* About this exercise:
Nothing is needed except the lines below that run from the one with "In2Ga2Al2PN5 (C2), relaxed" through the one with "In2Ga2Al2P3N3 (Pmm2), relaxed in r2SCAN", repeated exactly.

*****

Relaxed structures: InGaAlN3

In InGaAlN3, a fraction x of the N atoms was replaced by P. Every composition used one cell of 24 atoms with 12 of these sites, and the atoms and the lattice relaxed.

InGaAlN3 (Pmm2), relaxed in r2SCAN (VASP):
{"group": "Pmm2", "cell": {"a": 3.256, "b": 3.257, "c": 13.953}, "sites": [["Al", "1d", 0.5, 0.5, 0.502], ["Al", "1d", 0.5, 0.5, 0.8441], ["Ga", "1a", 0, 0, 0.9959], ["Ga", "1d", 0.5, 0.5, 0.1538], ["In", "1a", 0, 0, 0.3307], ["In", "1a", 0, 0, 0.6732], ["N", "1b", 0, 0.5, 0.2319], ["N", "1b", 0, 0.5, 0.5738], ["N", "1b", 0, 0.5, 0.9164], ["N", "1c", 0.5, 0, 0.075], ["N", "1c", 0.5, 0, 0.4303], ["N", "1c", 0.5, 0, 0.7728]]}

InGaAlN3 (Pmm2), relaxed in PBEsol (VASP):
{"group": "Pmm2", "cell": {"a": 3.256, "b": 3.257, "c": 13.916}, "sites": [["Al", "1d", 0.5, 0.5, 0.5018], ["Al", "1d", 0.5, 0.5, 0.8442], ["Ga", "1a", 0, 0, 0.9964], ["Ga", "1d", 0.5, 0.5, 0.1539], ["In", "1a", 0, 0, 0.3303], ["In", "1a", 0, 0, 0.6732], ["N", "1b", 0, 0.5, 0.2317], ["N", "1b", 0, 0.5, 0.574], ["N", "1b", 0, 0.5, 0.9171], ["N", "1c", 0.5, 0, 0.0753], ["N", "1c", 0.5, 0, 0.4296], ["N", "1c", 0.5, 0, 0.7724]]}

In2Ga2Al2PN5 (C2), relaxed in PBEsol (VASP):
{"group": "C2", "cell": {"a": 6.751, "b": 28.478, "c": 4.781, "beta": 134.86}, "sites": [["Al", "4c", 0.2202, 0.1772, 0.4435], ["Al", "4c", 0.2497, 0.5007, 0.4913], ["Ga", "4c", 0.2234, 0.3228, 0.4957], ["Ga", "4c", 0.2384, 0.7485, 0.9896], ["In", "4c", 0.2283, 0.0808, 0.0037], ["In", "4c", 0.2293, 0.4205, 0.9544], ["N", "2a", 0, 0.137, 0], ["N", "2a", 0, 0.2841, 0], ["N", "2a", 0, 0.4667, 0], ["N", "2a", 0, 0.7862, 0], ["N", "2a", 0, 0.9684, 0], ["N", "2b", 0, 0.0345, 0.5], ["N", "2b", 0, 0.2123, 0.5], ["N", "2b", 0, 0.3653, 0.5], ["N", "2b", 0, 0.5329, 0.5], ["N", "2b", 0, 0.7107, 0.5], ["P", "2a", 0, 0.6333, 0], ["P", "2b", 0, 0.8674, 0.5]]}

In2Ga2Al2P3N3 (Pmm2), relaxed in r2SCAN (VASP):
{"group": "Pmm2", "cell": {"a": 3.545, "b": 3.685, "c": 15.331}, "sites": [["Al", "1d", 0.5, 0.5, 0.1737], ["Al", "1d", 0.5, 0.5, 0.5149], ["Ga", "1a", 0, 0, 0.988], ["Ga", "1d", 0.5, 0.5, 0.8567], ["In", "1a", 0, 0, 0.3126], ["In", "1a", 0, 0, 0.6543], ["N", "1b", 0, 0.5, 0.2314], ["N", "1b", 0, 0.5, 0.573], ["N", "1b", 0, 0.5, 0.9227], ["P", "1c", 0.5, 0, 0.0821], ["P", "1c", 0.5, 0, 0.4243], ["P", "1c", 0.5, 0, 0.7661]]}

In2Ga2Al2P3N3 (Pmm2), relaxed in PBEsol (VASP):
{"group": "Pmm2", "cell": {"a": 3.526, "b": 3.682, "c": 15.333}, "sites": [["Al", "1d", 0.5, 0.5, 0.1739], ["Al", "1d", 0.5, 0.5, 0.5156], ["Ga", "1a", 0, 0, 0.9873], ["Ga", "1d", 0.5, 0.5, 0.8573], ["In", "1a", 0, 0, 0.3117], ["In", "1a", 0, 0, 0.6538], ["N", "1b", 0, 0.5, 0.2318], ["N", "1b", 0, 0.5, 0.5735], ["N", "1b", 0, 0.5, 0.9226], ["P", "1c", 0.5, 0, 0.0818], ["P", "1c", 0.5, 0, 0.4243], ["P", "1c", 0.5, 0, 0.7664]]}

In4Ga4Al4P11N (Fmm2), relaxed in PBEsol (VASP):
{"group": "Fmm2", "cell": {"a": 7.777, "b": 7.797, "c": 32.935}, "sites": [["Al", "8d", 0.2152, 0, 0.822], ["Al", "8d", 0.2438, 0, 0.9983], ["Ga", "8c", 0, 0.2267, 0.7567], ["Ga", "8d", 0.2408, 0, 0.1753], ["In", "8c", 0, 0.2385, 0.4098], ["In", "8c", 0, 0.2435, 0.587], ["N", "4a", 0, 0, 0.7909], ["P", "4a", 0, 0, 0.1328], ["P", "4a", 0, 0, 0.2915], ["P", "4a", 0, 0, 0.4602], ["P", "4a", 0, 0, 0.637], ["P", "4a", 0, 0, 0.9554], ["P", "8b", 0.25, 0.25, 0.039], ["P", "8b", 0.25, 0.25, 0.216], ["P", "8b", 0.25, 0.25, 0.3619]]}

InGaAlP3 (Pmm2), relaxed in r2SCAN (VASP):
{"group": "Pmm2", "cell": {"a": 3.955, "b": 3.958, "c": 16.874}, "sites": [["Al", "1d", 0.5, 0.5, 0.5], ["Al", "1d", 0.5, 0.5, 0.8418], ["Ga", "1a", 0, 0, 0], ["Ga", "1d", 0.5, 0.5, 0.158], ["In", "1a", 0, 0, 0.3289], ["In", "1a", 0, 0, 0.671], ["P", "1b", 0, 0.5, 0.2362], ["P", "1b", 0, 0.5, 0.578], ["P", "1b", 0, 0.5, 0.9207], ["P", "1c", 0.5, 0, 0.0791], ["P", "1c", 0.5, 0, 0.4222], ["P", "1c", 0.5, 0, 0.7642]]}

InGaAlP3 (Pmm2), relaxed in PBEsol (VASP):
{"group": "Pmm2", "cell": {"a": 3.947, "b": 3.951, "c": 16.824}, "sites": [["Al", "1d", 0.5, 0.5, 0.4999], ["Al", "1d", 0.5, 0.5, 0.8419], ["Ga", "1a", 0, 0, 0.0003], ["Ga", "1d", 0.5, 0.5, 0.1581], ["In", "1a", 0, 0, 0.3287], ["In", "1a", 0, 0, 0.6709], ["P", "1b", 0, 0.5, 0.2362], ["P", "1b", 0, 0.5, 0.5782], ["P", "1b", 0, 0.5, 0.9211], ["P", "1c", 0.5, 0, 0.0792], ["P", "1c", 0.5, 0, 0.4217], ["P", "1c", 0.5, 0, 0.7638]]}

*****

* Solution to this problem:
In2Ga2Al2PN5 (C2), relaxed in PBEsol (VASP):
{"group": "C2", "cell": {"a": 6.751, "b": 28.478, "c": 4.781, "beta": 134.86}, "sites": [["Al", "4c", 0.2202, 0.1772, 0.4435], ["Al", "4c", 0.2497, 0.5007, 0.4913], ["Ga", "4c", 0.2234, 0.3228, 0.4957], ["Ga", "4c", 0.2384, 0.7485, 0.9896], ["In", "4c", 0.2283, 0.0808, 0.0037], ["In", "4c", 0.2293, 0.4205, 0.9544], ["N", "2a", 0, 0.137, 0], ["N", "2a", 0, 0.2841, 0], ["N", "2a", 0, 0.4667, 0], ["N", "2a", 0, 0.7862, 0], ["N", "2a", 0, 0.9684, 0], ["N", "2b", 0, 0.0345, 0.5], ["N", "2b", 0, 0.2123, 0.5], ["N", "2b", 0, 0.3653, 0.5], ["N", "2b", 0, 0.5329, 0.5], ["N", "2b", 0, 0.7107, 0.5], ["P", "2a", 0, 0.6333, 0], ["P", "2b", 0, 0.8674, 0.5]]}

In2Ga2Al2P3N3 (Pmm2), relaxed in r2SCAN (VASP):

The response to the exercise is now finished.